Louis Faurer’s best photographs, which were made around the same time as Cry of the City and in some of the same locations, might almost have been used by Siodmak as point-of-view shots. They are like a set of jazzy, hallucinated inserts of things Martin might have seen while he lolled in the back seat and the city rolled past him outside the car. A woman at the side door of the old Madison Square Garden drags on a joint as a man inside the light behind her flexes his muscles for another man to feel. People scurry for cover from a passing shower under halated street lights and the brooding silhouette of the Manhattan Bridge. The back ends of three black limousines glisten in the darkness.
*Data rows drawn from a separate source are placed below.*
Computed values

DD-RSH-CAM predicts that a neutral O_i center in YSc2InN4 (space group Cmmm) (32-atom supercell) has a calculated widest gap near the Fermi level of 2.249 eV and a calculated gap between filled and empty levels of 2.249 eV.
r²SCAN gives Pb4CdS5 (space group I4) a lattice constant a of 9.260 Å and a lattice constant c of 5.973 Å.
TM predicts that LaRhGeO (space group P4/nmm) has a calculated band gap of 0.00 eV.
PBEsol gives KSmPdO3 (space group C2/m) a largest spin moment on one atom of 5.035 μB.
LDA gives the (010) surface plane of InGaAl3Sb5 (space group Imm2) (t_film = 8.8 Å) an ionization energy of 4.86 eV.
PBEsol predicts that a neutral Ga_Al center (site 1 of 2) in InGa4Al2N7 (space group Cm) (42-atom supercell, referenced to the pure elements) (remark: doubtful: it relaxed to a cell whose proportions differ from the given one's by over 8%) has a formation energy of 1.67 eV.
AM05 gives the (11-20) surface plane of AuCrTe2 (space group R-3m) (t_film = 7.9 Å) a work function of 4.83 eV.
PET-OMat-S (machine-learned potential) predicts that a Cu_Mg center (site 2 of 2) in Mg2CdZn3Te6 (space group P1) (1-in-4 replacement) has a substitution energy of 1.81 eV.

Shadowy figures hunch along a sidewalk next to a preternaturally bright fence at a construction site; in the background, squares of light trail above the city from the windows of skyscrapers whose outlines are scarcely visible. A fat, tough-looking woman spews cigarette smoke against the neon lights. It is as if she were exhaling that toke a woman had on a joint in another picture.
These photographs are short on composition, but long on atmosphere. In a picture that Siodmak might have used as the concluding one in his series of inserts, the night is over. It is perhaps now early morning, and a crowd has gathered on a sidewalk to watch something that is out of our line of sight. At the back of the crowd stands a curly-haired young man in scuffed-up shoes and a pinstripe suit so loose on him that it looks a little zooty. The bagginess of the suit emphasizes how slight he is, how young—hardly more than a boy. He’s noticeable because he’s the only one not bundled against the cold in a topcoat, and because he stands a bit back from the crowd. Although he’s watching the scene as intently as the others, he doesn’t crane forward as they do. He’s calmer, more detached, more observant somehow. He is, as a matter of fact, Robert Frank.
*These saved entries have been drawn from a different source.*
DFT results

| formula | symmetry | functional | result | measured |
|---|---|---|---|---|
| SrBiNpO6 | #163 | r2SCAN shifted to the HSE06 gap | refractive index for 589 nm light polarised normal to the c axis 2.35; c-axis refractive index at 589 nm 2.03 | - |
| C2H6PONSCl2 | #2 | r2SCAN+rVV10 shifted to the HSE06 gap | refractive index at 589 nm in a direction 3° from the b axis 1.73; index of refraction at 589 nm for light polarized 35° from the c-axis 1.80; refractive index for 589 nm light polarised at an angle of 41° to the a-axis 1.83 | - |
| YSc2AlS6 | #146 | r2SCAN shifted to the HSE06 gap | refractive index for 589 nm light polarised normal to the c axis 2.73; c-axis refractive index at 589 nm 2.72 | - |
| HgGa2Br8 | #12 | r2SCAN+rVV10 shifted to the HSE06 gap | refractive index n along [010] at λ = 589 nm 1.97; refractive index for 589 nm light polarised at an angle of 43° to the a-axis 2.04; index of refraction at 589 nm for light polarized 40° from the c-axis 2.07 | - |
| melilite-type Ba2FeGe2O7 | - | r2SCAN+U shifted to the HSE06 gap | refractive index for 589 nm light polarised normal to the c axis 1.80; c-axis refractive index at 589 nm 1.83 | - |
| C16H14F3N5O | #4 | r2SCAN+rVV10 shifted to the HSE06 gap | refractive index for 589 nm light polarised at an angle of 28° to the a-axis 1.58; refractive index n along [010] at λ = 589 nm 1.80; index of refraction at 589 nm for light polarized 17° from the c-axis 1.81 | - |
| ferric oxychloride | #59 | r2SCAN+U+rVV10 shifted to the HSE06 gap | real part of the refractive index for E ∥ a at 589 nm 2.30; refractive index n along [010] at λ = 589 nm 2.24; c-axis refractive index at 589 nm 2.15 | - |
| Na3Pm3HfS8 | #166 | r2SCAN+rVV10 shifted to the HSE06 gap | refractive index for 589 nm light polarised normal to the c axis 2.51; c-axis refractive index at 589 nm 2.29 | - |
| K3NaTl4Br8 | R-3m | r2SCAN+rVV10 shifted to the HSE06 gap | refractive index for 589 nm light polarised normal to the c axis 1.96; c-axis refractive index at 589 nm 1.98 | - |
| Li2AgCrF8 | #65 | r2SCAN+U shifted to the HSE06 gap | real part of the refractive index for E ∥ a at 589 nm 2.03; refractive index n along [010] at λ = 589 nm 1.59; c-axis refractive index at 589 nm 1.73 | - |
| NaAgPb2Cl6 | #146 | r2SCAN+rVV10 shifted to the HSE06 gap | refractive index for 589 nm light polarised normal to the c axis 2.00; c-axis refractive index at 589 nm 1.95 | - |
| manganese(II) tungstate | #14 | r2SCAN+U shifted to the HSE06 gap | index of refraction at 589 nm for light polarized 10° from the c-axis 2.58; refractive index n along [010] at λ = 589 nm 2.68; refractive index for 589 nm light polarised at an angle of 32° to the a-axis 3.03 | MnWO4 (huebnerite, P2/c): refractive index 2.22 (at 589 nm) |
| Ni2Ti3V(PO4)6 | #1 | r2SCAN+U shifted to the HSE06 gap | refractive index at 589 nm in a direction 36° from the b axis 1.69; refractive index for 589 nm light polarised at an angle of 59° to the a-axis 1.84; refractive index at 589 nm in a direction 54° from the b axis 1.85 | - |
| Y2MgCoO6 | #14 | r2SCAN+U shifted to the HSE06 gap | refractive index for 589 nm light polarised at an angle of 50° to the a-axis 2.37; index of refraction at 589 nm for light polarized 15° from the c-axis 2.39; refractive index n along [010] at λ = 589 nm 2.42 | - |
| TlSrRhF6 | #74 | r2SCAN shifted to the HSE06 gap | real part of the refractive index for E ∥ a at 589 nm 1.73; refractive index n along [010] at λ = 589 nm 1.69; c-axis refractive index at 589 nm 1.69 | - |
| PbInBr2F | #59 | r2SCAN shifted to the HSE06 gap with spin–orbit coupling | real part of the refractive index for E ∥ a at 589 nm 2.54; refractive index n along [010] at λ = 589 nm 2.58; c-axis refractive index at 589 nm 2.36 | - |
| Ca4Ti3SnSi4O20 | #2 | r2SCAN shifted to the HSE06 gap | refractive index at 589 nm in a direction 40° from the b axis 1.86; refractive index for 589 nm light polarised at an angle of 17° to the a-axis 1.89; index of refraction at 589 nm for light polarized 26° from the c-axis 2.00 | - |
| Sr2GaAlTe5 | Cmc21 | r2SCAN+rVV10 shifted to the HSE06 gap | real part of the refractive index for E ∥ a at 589 nm 3.27; refractive index n along [010] at λ = 589 nm 3.05; c-axis refractive index at 589 nm 3.50 | - |
| Ag2HfTe3 | #12 | r2SCAN+rVV10 shifted to the HSE06 gap | refractive index n along [010] at λ = 589 nm 3.81; refractive index for 589 nm light polarised at an angle of 27° to the a-axis 3.69; index of refraction at 589 nm for light polarized 24° from the c-axis 4.24 | - |
| C17H9Cl2NO3Pb | P-1 | r2SCAN+rVV10 shifted to the HSE06 gap | refractive index for 589 nm light polarised at an angle of 26° to the a-axis 1.77; index of refraction at 589 nm for light polarized 6° from the c-axis 2.43; refractive index at 589 nm in a direction 19° from the b axis 2.89 | - |
| ZrSnGe2O7 | #5 | r2SCAN shifted to the HSE06 gap | RI at 589 nm (close to the ab-plane normal) 2.03; refractive index n along [010] at λ = 589 nm 2.06; refractive index for 589 nm light polarised at an angle of 3° to the a-axis 2.10 | - |
| Ac2HgO4 | #12 | r2SCAN shifted to the HSE06 gap | refractive index n along [010] at λ = 589 nm 1.99; refractive index for 589 nm light polarised at an angle of 58° to the a-axis 1.99; index of refraction at 589 nm for light polarized 29° from the c-axis 2.14 | - |
| Cs4Ho3ErSe8 | #166 | r2SCAN+rVV10 shifted to the HSE06 gap | refractive index for 589 nm light polarised normal to the c axis 2.46; c-axis refractive index at 589 nm 2.37 | - |
| Cu3O2F2 | #14 | r2SCAN shifted to the HSE06 gap | index of refraction at 589 nm for light polarized 48° from the c-axis 2.02; refractive index n along [010] at λ = 589 nm 2.08; refractive index for 589 nm light polarised at an angle of 22° to the a-axis 2.17 | - |
| BSeS | P-1 | r2SCAN+rVV10 shifted to the HSE06 gap | refractive index for 589 nm light polarised at an angle of 30° to the a-axis 1.88; refractive index at 589 nm in a direction 6° from the b axis 2.42; index of refraction at 589 nm for light polarized 39° from the c-axis 2.77 | - |
| C13H17NO2S | #2 | r2SCAN+rVV10 shifted to the HSE06 gap | refractive index at 589 nm nearly normal to the bc plane 1.55; index of refraction at 589 nm for light polarized 25° from the c-axis 1.83; refractive index at 589 nm in a direction 35° from the b axis 2.01 | - |
| Na2VCl6 | #14 | r2SCAN+U shifted to the HSE06 gap | refractive index for 589 nm light polarised at an angle of 11° to the a-axis 2.00; index of refraction at 589 nm for light polarized 21° from the c-axis 2.07; refractive index n along [010] at λ = 589 nm 2.10 | - |
| barium metavanadate | #14 | r2SCAN shifted to the HSE06 gap | refractive index at 589 nm nearly normal to the bc plane 2.25; refractive index n along [010] at λ = 589 nm 2.31; index of refraction at 589 nm for light polarized 10° from the c-axis 2.40 | - |
| La3Ta2O2N5 | I4/mmm | r2SCAN shifted to the HSE06 gap | refractive index for 589 nm light polarised normal to the c axis 3.03; c-axis refractive index at 589 nm 2.87 | - |
| La2ZnCrO6 | P-1 | r2SCAN+U shifted to the HSE06 gap | index of refraction at 589 nm for light polarized 36° from the c-axis 2.22; refractive index for 589 nm light polarised at an angle of 22° to the a-axis 2.38; refractive index at 589 nm in a direction 25° from the b axis 2.44 | - |
| Ba3AsP2 | P-62m | r2SCAN+rVV10 shifted to the HSE06 gap | refractive index for 589 nm light polarised normal to the c axis 2.82; c-axis refractive index at 589 nm 3.13 | - |
| KNaCdSnS4 | #82 | r2SCAN+rVV10 shifted to the HSE06 gap | refractive index for 589 nm light polarised normal to the c axis 2.28; c-axis refractive index at 589 nm 2.16 | - |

Frank was to bring to the kind of photography Louis Faurer was doing in those days that sense of composition, of coherence, that Faurer’s own work never entirely achieves. How much Faurer wanted that element for his pictures is apparent from some vintage prints I saw several years ago (none were included, unfortunately, in this show). They were prints he had cut into extreme shapes—I remember that one had the proportions of a panorama—in order to wrest form from negatives that didn’t quite reveal it by themselves. So Faurer’s place in the history of photography ultimately depends on his relationship with Frank, whom he met at the Harper’s Bazaar studio shortly after Frank arrived in America. The younger photographer had already begun to develop his own unique style in Europe, and it is probable he would have gone on to do The Americans even if he hadn’t known Faurer. Still, Faurer’s friendship and encouragement came at a crucial point in Frank’s career. And although the vision of America that Frank brought to realization may only have been inchoate in the pictures Faurer did, the fact remains that the vision was there, in Faurer’s work, first.
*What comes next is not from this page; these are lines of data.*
First-principles data

LaAg3Si in I4mm was studied in HSE06 hybrid DFT, where its density of states within about 0.2 eV of the Fermi level equals 0.392 states/eV per atom.

Sc2Te2S in R-3m was studied in DFT-LDA, where its density of states within about 0.2 eV of the Fermi level equals 0.139 states/eV per atom.

CaCu4As2 in R-3m, #166 (+2.25% shear strain between [0001] and [1-100]) was studied in DFT (PBEsol), where its density of states within about 0.2 eV of the Fermi level equals 0.221 states/eV per atom, its energy relative to the unstrained cell equals 0.653 meV/atom and its shear stress equals 0.584 GPa.

Within r2SCAN meta-GGA, Ba2GaSn in Amm2, #38 is found to have a density of states within about 0.2 eV of the Fermi level of 0.718 states/eV per atom, a mean Fermi velocity of 2.196 10⁵ m/s, a Drude plasma energy (mean over directions) of 1.750 eV and a resistivity times mean free path, ρλ (mean over directions) of 42.84 10⁻¹⁶ Ω m².

TaNbRu4Pt2 in I4/mmm was studied in HISS, where its density of states within about 0.2 eV of the Fermi level equals 0.392 states/eV per atom.

CuAl3 in C2/m was studied in DFT-LDA, where its density of states within about 0.2 eV of the Fermi level equals 0.348 states/eV per atom and its mean Fermi velocity equals 11.09 10⁵ m/s.

CrFeCoPb in F-43m (on the lattice of CrFeCoGe) was studied in SCAN, where its density of states within about 0.2 eV of the Fermi level equals 0.480 states/eV per atom, its mean Fermi velocity equals 3.013 10⁵ m/s, its spin polarisation near the Fermi level equals 58.31 % and its largest spin moment on one atom equals 2.048 μB.

Within PBEsol+SOC, Mn3Pt in Pm-3m, #221 (+3% biaxial strain in the (110) plane, other dimensions held) (remark: doubtful) is found to have a density of states within about 0.2 eV of the Fermi level of 1.310 states/eV per atom, a largest spin moment on one atom of 0.749 μB and a largest orbital moment on one atom, in size of 0.034 μB. As measured, Mn3Pt (Pm-3m) has an ordered moment of 3 μB (for Mn, give or take 0.3, at 77 K, by neutron diffraction, on a powder).

Within r2SCAN meta-GGA, WRh3 in Pm-3m is found to have a density of states within about 0.2 eV of the Fermi level of 0.669 states/eV per atom, a mean Fermi velocity of 4.139 10⁵ m/s, a Drude plasma energy (mean over directions) of 5.403 eV and a resistivity times mean free path, ρλ (mean over directions) of 8.661 10⁻¹⁶ Ω m².

Within OFR2, Ta2VRh in P4/mmm, #123 is found to have a density of states within about 0.2 eV of the Fermi level of 0.850 states/eV per atom and a mean Fermi velocity of 3.354 10⁵ m/s.

Within DFT-LDA, Pt5AlSn in P4/mmm, #123 is found to have a density of states within about 0.2 eV of the Fermi level of 0.439 states/eV per atom.

Within DFT (PBEsol), WTi2Al in P42/mmc, #131 is found to have a density of states within about 0.2 eV of the Fermi level of 1.444 states/eV per atom.

A15 V3Si in Pm-3n (-2% uniaxial strain along [110]) was studied in DFT-LDA, where its density of states within about 0.2 eV of the Fermi level equals 1.346 states/eV per atom, its energy relative to the unstrained cell equals 0.100 meV/atom and its uniaxial stress, positive in tension equals -2.561 GPa.

Within r2SCAN meta-GGA, HfTi3Ga2 in P-3m1, #164 is found to have a density of states within about 0.2 eV of the Fermi level of 0.996 states/eV per atom.

Within DFT (PBEsol), Co2N (dicobalt nitride) in Pnnm, #58 (+1.6% biaxial strain in the (001) plane) is found to have a density of states within about 0.2 eV of the Fermi level of 0.879 states/eV per atom, an energy relative to the unstrained cell of 5.474 meV/atom and a mean in-plane stress, positive in tension of 6.075 GPa.

Within r2SCAN+D3(BJ), Ga3AlN2As2 in Fmm2, #42 is found to have a density of states within about 0.2 eV of the Fermi level of 0.127 states/eV per atom.

Within r2SCAN+SOC, SrAg2Au in R3m, #160 is found to have a density of states within about 0.2 eV of the Fermi level of 0.319 states/eV per atom and a mean Fermi velocity of 7.851 10⁵ m/s.

Within N12, La2PdSi in Amm2 is found to have a density of states within about 0.2 eV of the Fermi level of 0.888 states/eV per atom and a mean Fermi velocity of 2.032 10⁵ m/s.

Ca3AlN3 in P4/mmm, #123 was studied in WC, where its density of states within about 0.2 eV of the Fermi level equals 0.394 states/eV per atom.

CoPdSi in F-43m, #216 (on the lattice of IrPdSi) was studied in PBEsol+SOC, where its density of states within about 0.2 eV of the Fermi level equals 0.752 states/eV per atom, its largest spin moment on one atom equals 0.126 μB and its largest orbital moment on one atom, in size equals 0.009 μB.

Ag5Au in Pmmm was studied in AM05, where its density of states within about 0.2 eV of the Fermi level equals 0.257 states/eV per atom.

Cu2SnS3 (dicopper tin trisulfide) in Imm2, #44 (at 3 GPa) was studied in BEEF-vdW, where its density of states within about 0.2 eV of the Fermi level equals 0.063 states/eV per atom.

RuWCN in Amm2 was studied in r2SCAN meta-GGA, where its density of states within about 0.2 eV of the Fermi level equals 0.373 states/eV per atom.

Within r2SCAN+SOC, MnP-type PtGe in Pnma (+1.5% biaxial strain in the (100) plane, other dimensions held) is found to have a density of states within about 0.2 eV of the Fermi level of 0.268 states/eV per atom, an energy relative to the unstrained cell of 7.616 meV/atom and a mean in-plane stress, positive in tension of 4.693 GPa.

The other merit that cannot be denied to Faurer’s pictures is their value as social history. I might even call it their prescience. In the late ’40s, the streets of America’s cities swarmed with people and activity as never before. The wartime housing shortage was still being acutely felt in the cities, with the consequence that a lot of people wanted to escape cramped, inadequate apartments at night. In those days before air conditioning, going out to an “air-cooled” movie or a bar, or just hanging out on the street, was common entertainment. This was also before the national diaspora of television, which has isolated us in our homes and depopulated the nighttime streets as effectively as a neutron bomb. That the decade 1945–55 would be the last, meteoric blaze of nightlife in America was not yet apparent. Nevertheless, Faurer’s work seems to presage it. There is something forlorn about his pictures. Darkness encroaches, literally, on our romance of the city. The characters he photographed represent the whole nocturnal population as a marginal one, the people who live in a dream world.
In the street photographs that Harry Callahan and his disciples made in Chicago a decade after Faurer’s peak period, the desolation of the city, its new emptiness and menace, becomes explicit. That is the eventuality of which Faurer’s photographs forewarn us, as do some contemporary movies like Cry of the City. A legend that sprang up about Roberto Rossellini’s Open City, the seminal movie of the postwar era, was that to get enough stock to shoot it, he had acquired 35mm still-photograph rolls and spliced them together. One might imagine that Robert Siodmak also got some of the film noir with which he loaded his cameras from still photographers like Faurer. How strong an attraction the tender pessimism of Faurer’s work could have for a recent European emigré is shown by the example of Robert Frank.